She goes on to describe how poetry came to her, in a sublime passage: “Something about all that time – the utter security of the atmosphere created by my mother, the parijaat tree she planted in the garden, which dropped all its intensely scented flowers at night in a perfumed litter of starry white petals with orange tipped stems and hearts, the wide stone stairways, the seemingly endless afternoons on the vine-shaded verandah on the first floor, all the stories I read and listened to that wove their webs around me – planted the seed of poetry in me which was to grow many years later.”


In chapter four, she briefly mentions the Chinese who used to live in fairly large numbers in Calcutta of those days, and their food. While the Chinatown still exists in Calcutta, it has lost its past glory. The reason was that in 1962, the Indian government, facing an attack from China, decided that the Chinese living in Calcutta and other places in India, were a security threat to the country and interned many of them in a prison camp in Deoli, Rajasthan, for years, even after the short war ended. It is a blot on India’s record as a nation and hopefully, an apology can be made one day by the powers-that-be.

★ ★ ★ ★

From the quoted passage in the text about poetry and the Chinese in Calcutta, list the five things set out between the two dashes, from the words "the utter security" to "webs around me". Keep any descriptive details attached to each.

EXTRACTED INFORMATION:
★ ★ ★ ★

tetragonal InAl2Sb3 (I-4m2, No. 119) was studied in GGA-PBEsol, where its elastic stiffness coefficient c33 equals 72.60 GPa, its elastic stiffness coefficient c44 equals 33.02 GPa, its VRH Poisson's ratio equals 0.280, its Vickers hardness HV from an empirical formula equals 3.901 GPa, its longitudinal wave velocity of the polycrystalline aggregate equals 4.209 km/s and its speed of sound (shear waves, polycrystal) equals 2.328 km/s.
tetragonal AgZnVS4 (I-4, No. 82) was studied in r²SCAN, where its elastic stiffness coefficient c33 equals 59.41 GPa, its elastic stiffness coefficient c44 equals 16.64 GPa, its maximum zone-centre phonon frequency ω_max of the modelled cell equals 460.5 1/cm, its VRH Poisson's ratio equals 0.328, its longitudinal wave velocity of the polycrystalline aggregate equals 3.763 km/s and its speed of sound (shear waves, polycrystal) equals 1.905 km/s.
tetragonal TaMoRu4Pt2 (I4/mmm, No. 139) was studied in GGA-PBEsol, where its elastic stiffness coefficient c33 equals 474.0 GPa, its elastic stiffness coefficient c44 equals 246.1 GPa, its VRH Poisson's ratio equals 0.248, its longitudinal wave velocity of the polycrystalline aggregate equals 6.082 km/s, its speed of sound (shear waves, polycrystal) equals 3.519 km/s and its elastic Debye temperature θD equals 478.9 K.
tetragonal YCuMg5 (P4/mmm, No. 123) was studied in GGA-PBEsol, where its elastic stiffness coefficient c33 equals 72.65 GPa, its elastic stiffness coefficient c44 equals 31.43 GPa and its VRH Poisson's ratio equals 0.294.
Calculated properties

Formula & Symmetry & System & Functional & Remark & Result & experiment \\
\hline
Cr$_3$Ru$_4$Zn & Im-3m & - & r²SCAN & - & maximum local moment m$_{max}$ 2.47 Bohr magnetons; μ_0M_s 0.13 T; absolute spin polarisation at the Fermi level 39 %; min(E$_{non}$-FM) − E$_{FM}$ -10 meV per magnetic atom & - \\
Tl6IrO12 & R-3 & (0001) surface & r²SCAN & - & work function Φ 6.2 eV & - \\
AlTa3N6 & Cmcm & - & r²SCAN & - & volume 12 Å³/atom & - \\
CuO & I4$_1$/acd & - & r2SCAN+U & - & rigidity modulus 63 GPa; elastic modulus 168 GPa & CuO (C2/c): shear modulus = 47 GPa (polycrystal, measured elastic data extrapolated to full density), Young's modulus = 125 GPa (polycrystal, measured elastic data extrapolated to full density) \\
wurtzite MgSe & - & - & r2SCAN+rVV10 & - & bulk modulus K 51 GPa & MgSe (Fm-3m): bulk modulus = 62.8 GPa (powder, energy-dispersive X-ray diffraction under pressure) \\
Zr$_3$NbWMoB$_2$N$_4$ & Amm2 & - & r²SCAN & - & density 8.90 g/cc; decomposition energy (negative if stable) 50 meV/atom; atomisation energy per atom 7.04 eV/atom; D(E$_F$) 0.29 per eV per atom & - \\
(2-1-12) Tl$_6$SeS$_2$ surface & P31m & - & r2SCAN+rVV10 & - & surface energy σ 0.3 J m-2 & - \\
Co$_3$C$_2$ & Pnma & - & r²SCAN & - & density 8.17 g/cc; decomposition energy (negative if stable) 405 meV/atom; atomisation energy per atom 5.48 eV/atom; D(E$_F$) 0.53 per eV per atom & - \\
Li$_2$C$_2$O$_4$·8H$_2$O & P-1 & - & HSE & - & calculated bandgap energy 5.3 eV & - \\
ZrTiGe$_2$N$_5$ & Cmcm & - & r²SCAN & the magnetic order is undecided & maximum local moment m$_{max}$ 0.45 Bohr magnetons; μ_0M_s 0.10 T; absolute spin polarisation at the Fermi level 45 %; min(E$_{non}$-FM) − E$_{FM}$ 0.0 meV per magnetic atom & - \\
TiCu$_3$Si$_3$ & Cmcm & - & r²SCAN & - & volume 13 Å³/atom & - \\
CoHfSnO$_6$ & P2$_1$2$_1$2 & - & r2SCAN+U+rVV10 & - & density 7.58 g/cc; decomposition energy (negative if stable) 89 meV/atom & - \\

★ ★ ★ ★

EXERCISE SOLUTION:
- the utter security of the atmosphere created by my mother
- the parijaat tree she planted in the garden, which dropped all its intensely scented flowers at night in a perfumed litter of starry white petals with orange tipped stems and hearts
- the wide stone stairways
- the seemingly endless afternoons on the vine-shaded verandah on the first floor
- all the stories I read and listened to that wove their webs around me